Combining AECOM’s climate adaptation science and engineering data with IBM’s big data and analytics capabilities, the scorecard reviews policy and planning as well as the engineering, informational, organizational, financial, social and environmental aspects of disaster resilience.

The creation of this tool responds to the growing imperative for all cities to become resilient in the face of many types of threats. While mortality is down from disasters, capital losses are rising, largely due to increasing frequency of disasters and rapid urbanization. Responsible for about 80 percent of total investments in a city, the private sector has a significant stake in making sure cities are more resilient. The goal of the scorecard was to facilitate public-private engagement so city stakeholders can respond to disasters together, rather than individually.

The Disaster Resilience Scorecard recently received global attention when it won a Notre Dame Global Adaptation Index Prize for 2015.

Economic losses from disasters are out of control and can only be reduced in partnership with the private sector.

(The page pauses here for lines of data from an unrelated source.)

Output of a DFT surrogate for real and hypothetical materials

ML-HSE06 run on ordered ZnGe0.5Si0.5N2 (space group I-4, No. 82) finished: high-frequency dielectric constant ε∞ = 4.9
ML-r2SCAN run on Cs3Cu3P2 (space group R-3m) finished: high-frequency dielectric constant ε∞ = 6.3
ML-r2SCAN+U and HSE06 run on Na6Mn4Cd2CoCl20 (space group R-3m) finished: high-frequency dielectric constant ε∞ = 2.8
ML-HSE06 run on C10H13NO (space group P21, No. 4) finished: high-frequency dielectric constant ε∞ = 2.7
ML-HSE06 run on Gd2W4O15 (space group P21/c) finished: high-frequency dielectric constant ε∞ = 3.1
ML-r2SCAN+U and HSE06 run on MnSc2O4 (space group Fd-3m, No. 227) finished: high-frequency dielectric constant ε∞ = 3.9
ML-HSE06 run on Ba2LaHfAg3S7 (space group C2, No. 5) finished: high-frequency dielectric constant ε∞ = 6.0
ML-r2SCAN run on AgNbO2F2 (space group P21/c, No. 14) finished: high-frequency dielectric constant ε∞ = 4.1
ML-HSE06 run on MgMo2O7 (space group P21, No. 4) finished: high-frequency dielectric constant ε∞ = 2.7
ML-HSE06 run on LaPO4 (space group P6222) finished: high-frequency dielectric constant ε∞ = 2.7
ML-r2SCAN and r2SCAN+rVV10 run on Y9InAg10Te4S28 (space group Imma) finished: high-frequency dielectric constant ε∞ = 9
ML-HSE06, on the structure from r2SCAN+U run on CaPrFeO4 (space group Cmc21, No. 36) finished: high-frequency dielectric constant ε∞ = 4.4
ML-r2SCAN run on SbF3 (space group P6322, No. 182) finished: high-frequency dielectric constant ε∞ = 2.7
ML-r2SCAN run on RbSmSiO4 (space group Pnma, No. 62) finished: ε_elec from r2SCAN = 3.0
ML-HSE06 run on Gd7Ta5Ti4O31 (space group Cmc21, No. 36) finished: high-frequency dielectric constant ε∞ = 4.5
ML-HSE06 run on BaBiF6 (space group P42/mcm, No. 132) finished: high-frequency dielectric constant ε∞ = 2.4
ML-r2SCAN+U and HSE06 run on Cs3ScO3 (space group C2/m, No. 12) finished: high-frequency dielectric constant ε∞ = 3.1
ML-r2SCAN run on ZnBe2S3 (space group Cc) finished: high-frequency dielectric constant ε∞ = 5.2
ML-PBE0 run on Y5LaSi6O21 (space group P-1, No. 2) finished: high-frequency dielectric constant ε∞ = 3.1
ML-PBEsol+U run on FeGe2PtW3O15 (space group P1, No. 1) finished: high-frequency dielectric constant ε∞ = 6.4
ML-r2SCAN run on LiN3 (space group C2/m, No. 12) finished: high-frequency dielectric constant ε∞ = 2.7
ML-HSE06 run on RbNa2Ag3SbAs (space group P-1) finished: high-frequency dielectric constant ε∞ = 9
ML-r2SCAN run on RbTlF4 (space group Pbcm) finished: high-frequency dielectric constant ε∞ = 2.4
ML-HSE06 run on CuMg2NiO4 (space group Imma, No. 74) finished: high-frequency dielectric constant ε∞ = 4.1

# ML estimates for materials that may not exist

Calculations on tetragonal Ni₉PdSb₂ (P4/mmm, No. 123) with ML-r²SCAN yield an estimated band gap Eg of 0.00 eV.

Au dissolved in Cu at 800 K / ML-r²SCAN / free energy of segregation to grain boundaries -0.32 eV
Pb dissolved in Ag at 600 K / ML-r²SCAN / free energy of segregation to grain boundaries -0.30 eV
O dissolved in W at 800 K / ML-r²SCAN / free energy of segregation to grain boundaries -3.13 eV
Sn dissolved in Rh at 450 K / ML-r²SCAN / free energy of segregation to grain boundaries -0.56 eV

Crystal, Space group, Functional, Plasma frequency ω_p [eV]
Sr4Ga2Ag3Pt5Rh2, P-3m1, ML-r²SCAN, 3.02
TlCuS2, I-42d, ML-r²SCAN, 0.31
RbAu3Ga2, Pnma, ML-r²SCAN, 2.98
Ti2SbS, R3m, ML-r²SCAN, 3.59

Ban Ki-moon United Nations Secretary-General
UNISDR ten-point checklist 10 Essentials for making cities resilient
  1. Put in place organization and coordination to understand and reduce disaster risk, based on participation of citizen groups and civil society. Build local alliances. Ensure that all departments understand their role in disaster risk reduction and preparedness.
  2. Assign a budget for disaster risk reduction and provide incentives for homeowners, low-income families, communities, businesses and the public sector to invest in reducing the risks they face.
  3. Maintain up-to-date data on hazards and vulnerabilities, prepare risk assessments and use these as the basis for urban development plans and decisions. Ensure that this information and the plans for your city’s resilience are readily available to the public and fully discussed with them.
  4. Invest in and maintain critical infrastructure that reduces risk, such as flood drainage, adjusted where needed to cope with climate change.
  5. Assess the safety of all schools and health facilities and upgrade these as necessary.
  6. Apply and enforce realistic, risk-compliant building regulations and land use planning principles. Identify safe land for low-income citizens and upgrade informal settlements, wherever feasible.
  7. Ensure that education programs and training on disaster risk reduction are in place in schools and local communities.
  8. Protect ecosystems and natural buffers to mitigate floods, storm surges and other hazards to which your city may be vulnerable. Adapt to climate change by building on good risk reduction practices.
  9. Install early warning systems and emergency management capacities in your city and hold regular public preparedness drills.
  10. After any disaster, ensure that the needs of the affected population are placed at the center of reconstruction, with support for them and their community organizations to design and help implement responses, including rebuilding homes and livelihoods.